A Chatroom
is Worth
a Thousand Words





Rea’s artistic practice is based on digital photography and installation. In the ten years since she began making work, she has also sat on numerous boards and committees at the national level, where she has had to learn the special skill of representing her people to the dominant society.

In Rea’s first room is the image of a young boy wearing a feather headdress, repeated four times. It is the digital photo she took in 1997 of a dancer at the LORA festival, a cultural dance festival which takes place every two years in July in the far north of Queensland –on the opposite end of the continent from her own people, the Gamilaroi and the Walwian. Over the three days of the festival, with its dancing from morning to night, Rea came to the understanding that dance represents all the most important aspects of tribal life: ceremony, gathering, food, initiation, body and a connection to the earth. The realization had a profound effect on Rea, and its placement in her first room sets the stage for what is to come.

The central image in "rea_room3" is a snapshot of three Indigenous women. They are wearing earrings and necklaces and look like they might be at a party. Below them is the word "yinarr". The background is made up of a single photo of her maternal greatgrandfather, repeated numerous times and tinted the colours --black, yellow, and red-- of the flag of Indigenous Australia.

A series of thought balloons randomly appear, answering questions even as they start to form in your mind:

"Who are…?"

"This is my Aunty, Grandmother and Mother"

"What does…?"

"YINARR - means Aboriginal Women"

"Do you…?"

"I don't speak Gamilaroi or Walwian language!" It is the answer to a question Indigenous people are asked all the time. Sometimes it feels like it is a gauge to measure our Aboriginality: the speakers of a traditional language are considered to be more authentic than the non-speakers.

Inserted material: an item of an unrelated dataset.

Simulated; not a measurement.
{"material": "amorphous Al₀.₇Mg₀.₃O₁.₃₅ on GaAs", "family": "amorphous insulators on silicon, germanium and other cubic channels", "design": {"channel": "GaAs", "host": "Al", "guest": "Mg", "share": 0.3, "nitrogen": 0}, "what": "band alignment of amorphous Al₀.₇Mg₀.₃O₁.₃₅ and GaAs(001), as the mean of 10 stacks", "method": "A stack is periodic, with two abrupt interfaces on GaAs(001), and has no native oxide, interlayer, hydrogen or fixed charge. Both of the channel's faces end in Ga. The insulator has just enough extra anions to take the electrons of the faces' cut bonds. The insulator was melted and quenched between the faces by the learned potential PET-MAD, with every mass set to 25 u, under restraints that keep the channel whole, its back bonds free of anions, the anions apart and the film unpolarised. Then r²SCAN relaxed it for up to about eight steps at one k-point, with the channel's inner planes held, and lined up the two sides by the potentials at their atoms. The insulator's edges are medians over 6 cells of the glass alone, which PET-MAD quenched and r²SCAN relaxed. They are from PBE0 with 1/ε∞ of exact exchange, in one snapshot of PET-MAD's zero-point and 300 K vibrations. The channel's edges are HSE06's at r²SCAN's lattice, with the valence edge raised as spin–orbit coupling raises r²SCAN's. The code is our DFT code, but for the channel's lattice and spin–orbit shift and the glass's ε∞, which are VASP's. The optical permittivity is from r²SCAN in VASP.", "check_against_measurements": {"summary": "This method failed its check, against internal photoemission from one group on 12 channels and photoemission from seven groups on silicon. Between channels, a change in the insulator's conduction edge over the channel's valence edge was 0.68 eV off (root mean square), where 0.5 was allowed and predicting no change gives 0.70. A change of insulator was 0.69 eV off for electrons, against 0.64, and 0.87 for holes, against 0.92. Without silica, both were about twice as far off as predicting no change. Against internal photoemission, the conduction edges of insulators other than silica lay 0.5 eV too low on silicon, on average, and 0.5 eV too high on germanium. Barriers for holes were 0.7 eV too high on average, and Al₂O₃'s and HfO₂'s on silicon 0.9 to 2.3 eV too high. Nine of the alloy channels weren't compared, SiGe among them. The channel's gap, which the barrier for electrons subtracts, is unchecked, as are the density, the permittivity and the bonds.", "properties": {}}, "caveats": ["The potential feels no long-range field, and it sets where the ions near the interface end up, and so the interface's dipole. Melting eight pairs again in r²SCAN moved their mean barriers by up to 0.7 eV, and the standard errors leave that out.", "A stack has a gap if r²SCAN gives it over 0.3 eV at its one k-point. The others are averaged in, and the mean is unsound if they are the majority.", "By our own rule, a cell is partly crystallised if its cations' strongest Bragg peak is over half a perfect crystal's. Glassy ones have 0.15 to 0.4 of it, and some lie between.", "The hybrid's gaps of these glasses can miss those of real films by about 2 eV either way. Silica's is 9.9 eV against a measured 8.9 (Afanas'ev and Stesmans, 2000)."], "against_photoemission": "This very pair wasn't compared. In the check's Al₂O₃ on GaAs, the insulator's conduction edge over the channel's valence edge is 0.12 eV below one group's measured value, and the barrier for holes is 1.19 eV above what follows from that group's gap of the insulator. This design may miss by another amount.", "percent_of_stacks_with_a_gap": 100.0, "channel_gap_ev": 1.231, "values": {"electron_barrier_ev": 2.121, "hole_barrier_ev": 3.603, "insulator_gap_ev": 6.956}, "standard_errors_of_sampling": {"electron_barrier_ev": 0.095, "hole_barrier_ev": 0.119, "insulator_gap_ev": 0.097}, "standard_deviation_between_stacks_ev": 0.277, "with_the_glass_edges_from": {"r2scan": {"electron_barrier_ev": 1.315, "hole_barrier_ev": 1.632}, "hse06": {"electron_barrier_ev": 1.527, "hole_barrier_ev": 2.474}, "dielectric_dependent_pbe0_at_rest": {"electron_barrier_ev": 2.252, "hole_barrier_ev": 3.743}}, "partly_crystallised_but_counted_with_the_rest": {"stacks": "0 of 10", "cells_of_the_glass": "0 of 6"}, "definitions": "The barrier for holes is the channel's valence edge less the insulator's, and that for electrons is the insulator's conduction edge less the channel's. By our own rule, the glass's valence edge passes over one filled level for every 20 anions, which in oxides usually puts it 0.2 to 0.7 eV under the highest, and with nitrogen can put it further. Its conduction edge passes over up to as many empty levels that are spread over fewer than ten atoms.", "run_times": ["r²SCAN and HSE06 on the channel's crystal in our DFT code (8 atoms): 46 s on 16 vCPUs (Intel Xeon).", "melt, quench and vibrations of the glass with PET-MAD, 6 runs (127 atoms): 1,155 to 2,069 s each on 4 vCPUs (AMD EPYC, Intel Xeon).", "r²SCAN relaxation of the glass in our DFT code, 6 runs (127 atoms): 81 to 301 s each on 16 vCPUs (AMD EPYC, Intel Xeon).", "levels of the glass in our DFT code, once with HSE06 and twice with dielectric-dependent PBE0, 6 runs (127 atoms): 262 to 543 s each on 16 vCPUs (Intel Xeon).", "melt and quench of the insulator on the channel with PET-MAD, 10 runs (255 atoms): 782 to 1,379 s each on 16 vCPUs (AMD EPYC, Intel Xeon).", "r²SCAN relaxation of the stack in our DFT code, 10 runs (255 atoms): 209 to 495 s each on 16 vCPUs (Intel Xeon)."]}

After a pause, there is more information, this time you weren’t asking the question: "Our body parts are collected and exhibited by Museums". The present tense is confusing and worrying. Did she make a mistake? Can that be for real? Suddenly this strange conversation has taken a direction you hadn’t anticipated. Yet, that statement is a continuation of the answer to the language question. The harsh reality of the collective sentiments that lead to the collection of Aboriginal bodies, the measuring of skulls, the debate over our very humanity, is bundled tightly with the multitude of reasons why so many Indigenous people do not speak their own language.

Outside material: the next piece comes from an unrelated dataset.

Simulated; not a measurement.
{"formula": "Na2SrSn3O8", "space_group": "R3m", "property": "relaxed structure and formation energy", "method": {"name": "r²SCAN", "program": "dft", "known_error": "On oxides and halides in our tests, it missed measured formation enthalpies by 0.07 eV per atom and volumes by 1% on average. Its competing phases and elements may have used any of our builds. Put on one zero, their energies agreed within 0.13 meV per atom in nine of ten, but about one magnetic run in fifty ended in another state."}, "notes": ["A learned potential took the relaxation's first steps, and DFT finished it. No distortion of lower symmetry was looked for, except any that an order of spins or orbitals brings, so the crystal may be unstable against one.", "The values with spin–orbit coupling rest on a further run, with no atom moved. All the others leave it out.", "The hull is built from a list of measured and predicted phases of these elements, in the same method. Most of those were relaxed by a learned potential and then loosely by DFT, which in a few left the potential's cell as it was.", "A label such as Na1 counts that element's sites, in the structure's order.", "The formation energy is relative to bcc Na, fcc Sr (ferromagnetic in r²SCAN, unlike the real metal; the moments lower that metal by about 8 meV per Sr atom), grey Sn and O₂ molecules.", "Our list of phases has no other structure of this formula, so none was compared.", "The gap of an oxide of Zn, Cd, In or tetravalent Sn in r²SCAN is often half the real one."], "values": {"formation_energy_eV_per_atom": -2.031, "energy_above_hull_meV_per_atom": 80, "cohesive_energy_eV_per_atom": 4.64, "band_gap_eV": 2.46, "gap_is_direct": false, "least_direct_gap_eV": 2.56, "density_g_per_cm3": 5.09, "volume_Å3_per_atom": 14.38, "magnetic_order": "none", "formation_energy_with_spin_orbit_eV_per_atom": -2.026, "band_gap_with_spin_orbit_eV": 2.47, "least_direct_gap_with_spin_orbit_eV": 2.56, "dimensions_of_bonding": 3, "is_polar": true, "nearest_neighbours_Å": {"Sn–O": 2.06, "Na–O": 2.25, "Sr–O": 2.32}, "neighbours": {"Na1": "6 O (3 at 2.39 and 3 at 2.40 Å)", "Na2": "4 O (3 at 2.25 and 1 at 2.46 Å) [NaO₄ tetrahedron, angles 104 to 115°]", "Sr": "4 O (3 at 2.32 and 1 at 2.42 Å) [SrO₄ tetrahedron, angles 102 to 116°]", "Sn": "6 O at 2.06 to 2.19 Å [SnO₆ octahedron, angles 80 to 99°]", "O1": "3 Sn at 2.19 Å and 1 Na at 2.46 Å", "O2": "3 Sn at 2.18 Å and 1 Sr at 2.42 Å", "O3": "2 Sn at 2.06 Å and 2 Na at 2.25 and 2.40 Å", "O4": "2 Sn at 2.07 Å (103° apart), 1 Sr at 2.32 Å and 1 Na at 2.39 Å"}, "shortest_distances_of_other_pairs_Å": {"Sn–Sn": 3.18, "Na–Sn": 3.35, "Na–Sr": 3.78, "Na–Na": 3.79, "Sr–Sn": 3.84}, "lowest_mixture_of_other_formulas": [{"formula": "Na2SnO3", "space_group": "C2/m", "share_of_atoms": 0.429, "formation_energy_eV_per_atom": -1.925, "structure_is_from": "the Materials Project"}, {"formula": "SrSnO3", "space_group": "Pnma", "share_of_atoms": 0.357, "formation_energy_eV_per_atom": -2.482, "structure_is_from": "the Materials Project"}, {"formula": "SnO2", "space_group": "P4_2/mnm", "share_of_atoms": 0.214, "formation_energy_eV_per_atom": -1.869, "structure_is_from": "the Materials Project"}], "energy_above_that_mixture_meV_per_atom": 80}, "structure": {"cell": {"a": 6.423, "c": 16.91}, "sites": [["Na", "3a", 0, 0, 0], ["Na", "3a", 0, 0, 0.3805], ["Sr", "3a", 0, 0, 0.6227], ["Sn", "9b", 0.1681, 0.8319, 0.832], ["O", "3a", 0, 0, 0.2352], ["O", "3a", 0, 0, 0.7659], ["O", "9b", 0.1498, 0.8502, 0.1024], ["O", "9b", 0.1877, 0.8123, 0.5628]], "relaxed_in": "r²SCAN", "before_relaxation": {"source": "a calculated one from the Alexandria database", "space_group": "R3m", "cell": {"a": 6.517, "c": 17.105}, "sites": [["Na", "3a", 0, 0, 0], ["Na", "3a", 0, 0, 0.3811], ["Sr", "3a", 0, 0, 0.621], ["Sn", "9b", 0.1682, 0.8318, 0.8316], ["O", "3a", 0, 0, 0.2355], ["O", "3a", 0, 0, 0.7646], ["O", "9b", 0.1501, 0.8499, 0.1021], ["O", "9b", 0.1876, 0.8124, 0.5628]]}}, "notes_on_the_results": {"notes": ["Through its 6 O, Na1 shares edges with 6 Sn, and corners with 3 Na (Na–O–Na 109°) and 3 Sr. Through its 4 O, Na2 shares corners with 3 Na (Na–O–Na 109°) and 9 Sn. Through its 4 O, Sr shares corners with 3 Na and 9 Sn. Through its 6 O, Sn shares edges with 2 Na and 4 Sn, and corners with 3 Na and 3 Sr.", "No moments survive from a start with parallel spins.", "The band gap is indirect, from a point near k = (0.33, 0.32, 0.14) to Γ. The least direct gap lies at Γ. Here k is in the reciprocal axes of the conventional cell."]}, "run_times": {"relaxation_and_ground_state": ["The learned potential PET-MAD, first guess at the structure, which DFT may not use (14 atoms): 16 s on 4 vCPUs (AMD EPYC).", "r²SCAN single point, 3 runs (14 atoms): from 5 s (3×3×3 k-mesh) to 31 s (4×4×4 k-mesh, spin-polarised) on 4 vCPUs (Intel Xeon), summing to 60 s.", "r²SCAN relaxation (14 atoms, 4×4×4 k-mesh, 5 steps): 21 s on 4 vCPUs (Intel Xeon).", "r²SCAN single point with band energies, 2 runs (14 atoms, 4×4×4 k-mesh): 12 s (bands at 18 k-points) and 21 s (bands at 51 k-points) on 4 vCPUs (Intel Xeon).", "r²SCAN+SOC single point with band energies (14 atoms, 3×3×3 k-mesh, bands at 11 k-points): 16 s on 16 vCPUs (Intel Xeon).", "Together these used 13 vCPU-minutes."]}}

The last room contains a story which might give an idea of how Indigenous children get information about their history which supplements their school education.

John Glover was a famous painter from Britain who came to live in Tasmania 1831. He was known for his landscapes, which ususally included Natives. When young Rea asked her mother who the people were in the Glover painting, her mom told her they were her ancestors. Had Rea asked her school teacher, she probably would have received a different answer, not one which connected her to her past and which accorded her ancestors an important part in art history, as the subjects of these famous paintings.